City officials will present the results of a contractual services study in January.

“A combination of in-house and custodial contract cleaning services has historically been used to clean City-owned and City-leased locations,” city officials said in its report to council. “Locations with seasonal demands and leased office spaces are currently being contracted out, whereas park restrooms, community centers, City Hall and libraries are maintained in-house.”


Resident survey

Fairbank, Maslin, Maullin, Metz & Associates will likely get the $34,995 bid to perform the biannual resident survey.

“The City of Santa Monica conducts a bi-annual telephone survey of Santa Monica residents to assess attitudes about City services and to identify changes in attitudes compared to similar studies conducted in previous years,” city officials said.

This is the same firm that completed the 2011 and 2013 bi-annual surveys. They also did the survey that found narrow support for a tax increase to support affordable housing this year — the results of which led to Measure H and HH. These measures ultimately failed at the polls.
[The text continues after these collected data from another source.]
Calculated properties

CuSi2P3 (space group Cc) was studied in DFT-r2SCAN, where its density equals 3.30 g/cm³, its energy above competing phases equals -89 meV/atom and its cohesive energy equals 4.18 eV/atom.
Within DFT-r2SCAN, CrAl (space group Pm-3m) is found to have a volume of 14.5 Å³ per atom.
Within r2SCAN, with a core hole, Li2RhCdIn (space group R-3m) (element: Rh) is found to have a mean Rh 3d5/2 binding energy with a core hole of 306.25 eV and a range of the Rh 3d5/2 binding energies over the sites of 0.47 eV.
Within DFT-r2SCAN, Na4Ni3FeO8 (space group C2/m) is found to have a volume of 10.0 Å³ per atom.
LiDy3Rh3 (space group R-3) was studied in DFT-PBE, where its density equals 9.70 g/cm³, its energy above competing phases equals 56 meV/atom and its states at Fermi level equals 0.49 per eV per atom.
Within DFT-PBE, tantalum monoboride (TaB) (space group Cmcm) is found to have a shear modulus of 213.9 GPa and a Young's modulus of 514 GPa.
Measurements on Mg2TiO4 (cubic, Fd-3m) find a density of 3520 kg/m³. inverse spinel magnesium orthotitanate (space group Imma) was studied in r2SCAN+U, where its density equals 3.55 g/cm³ and its energy above competing phases equals 24 meV/atom.
BaSrCaWO6 (space group F-43m) was studied in DFT-r2SCAN, where its volume equals 14.5 Å³ per atom.
Within r2SCAN+U, LiCoCrO4 (space group Imma) is found to have a density of 4.49 g/cm³ and an energy above competing phases of 95 meV/atom.
Within DFT-r2SCAN, SrMnN2 (space group I-42d) is found to have a volume of 14.1 Å³ per atom.
In experiments on WTe2 (orthorhombic, Pmn21), the density is 9.49 g/cm³. Within r2SCAN+rVV10, 1T-tungsten ditelluride is found to have a density of 9.35 g/cm³, an energy above competing phases of 240 meV/atom, a cohesive energy of 4.34 eV/atom and a states at Fermi level of 0.28 per eV per atom.
Within DFT-PBE, AgRuF8 (space group C2) is found to have a density of 3.54 g/cm³, an energy above competing phases of 73 meV/atom and a cohesive energy of 3.26 eV/atom.
Within r2SCAN+U, LuMoF5 (space group P4/m) is found to have a calculated least direct gap of 3.79 eV.
In experiments on TlCuS (P4/nmm), the formation enthalpy is -88.31 kJ/mol, or -0.3051 eV/atom (298 K, EMF of cells with a Cu+ solid electrolyte). Within DFT (LDA), TlCuS (space group P4/nmm) (compare: structure) is found to have a volume in LDA of 19.13 Å³ per atom and a formation energy in LDA of -0.258 eV per atom.
Within r2SCAN+rVV10, LiCuO2 (space group Imm2) is found to have a density of 4.03 g/cm³ and a cohesive energy of 4.10 eV/atom.
Si3B2C4S (space group I-4m2) was studied in DFT-r2SCAN, where its density equals 3.17 g/cm³, its energy above competing phases equals 76 meV/atom and its cohesive energy equals 6.20 eV/atom.
Within r2SCAN+rVV10, Sc2GeF8 (space group Pm) is found to have a bulk modulus of 63 GPa.
Heusler Cu2CoSn was studied in DFT-PBEsol, where its energy of formation equals 0.18 eV per atom.
Within DFT-r2SCAN, Fe2Co6H (space group I4/mmm) is found to have an energy of formation of -0.02 eV per atom.
tetragonal Mn2As (space group P4/nmm) was studied in DFT-PBE, where its density equals 7.42 g/cm³, its cohesive energy equals 3.77 eV/atom and its states at Fermi level equals 0.63 per eV per atom.
KBe4AsSe3 (space group Amm2) was studied in DFT-r2SCAN, where its net moment equals 0.00 μB per atom.
Within DFT-r2SCAN, ZnMnTc2O6 (space group R3) is found to have a net moment of 0.50 μB per atom.
K3As2F9 (space group R32) was studied in r2SCAN+rVV10, where its density equals 2.79 g/cm³ and its cohesive energy equals 3.71 eV/atom.
LaHfCo6B4 (space group Pmmm) was studied in DFT-r2SCAN, where its volume equals 10.8 Å³ per atom.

Bergamot Station Arts Center group

City Hall is recommending the formation of an advisory committee to guide the development of the Bergamot Station Art Center. One member from each of the five groups would form the advisory group: The Arts Commission, Planning Commission, Neighborhood Council, Bergamot Station Gallery and Cultural Association, and Santa Monica Museum of Art.


Bus stop signs

Council may add $400,000 to contracts related to the much maligned Big Blue Bus’ Bus Stop Improvement Project. The costs would have little to do with changes bus stops themselves, which residents and politicians have bashed.

West Valley Investment Group would get $375,000, to go toward extended network signs. The other $25,000 would go to Lorcan O’Herlihy Architects for the design of new stop locations in response to changes of existing stops on Olympic Drive, Colorado Esplanade, and multiple stops related to new Expo stations.


Getting the word out about water

Council could spend $175,000 for a year of communication assistance with the upcoming mandatory water cuts.

Council is in the process of forming the plans that would require residents and businesses to cut back on their water usage. Cook+Schmid would help get the word out.

“Messages and action steps such as the top five ways to conserve water would be customized by target audiences (single-family, multi-family, employees, business, and visitors),” city officials said in a report. “Technical assistance, rebate programs, and other incentives would be highlighted. Progress towards the 20 (percent) reduction goal, would be tracked and communicated.”


ABC mini-grant

The police department got a $10,700 mini-grant from the Alcoholic Beverages Control for education and enforcement of laws related to the sale of alcohol to minors.


Going with the Flow again

Council will consider adding $31,424 to an existing $59,000 contract with Iteris, Inc. to provide continued engineering services for the Transportation Management Center. Iteris monitored traffic patterns every weekend and holiday between Memorial Day and Labor Day as a part of City Hall’s Go With the Flow program.

City Hall recommends continuing the work during the winter Go With the Flow program.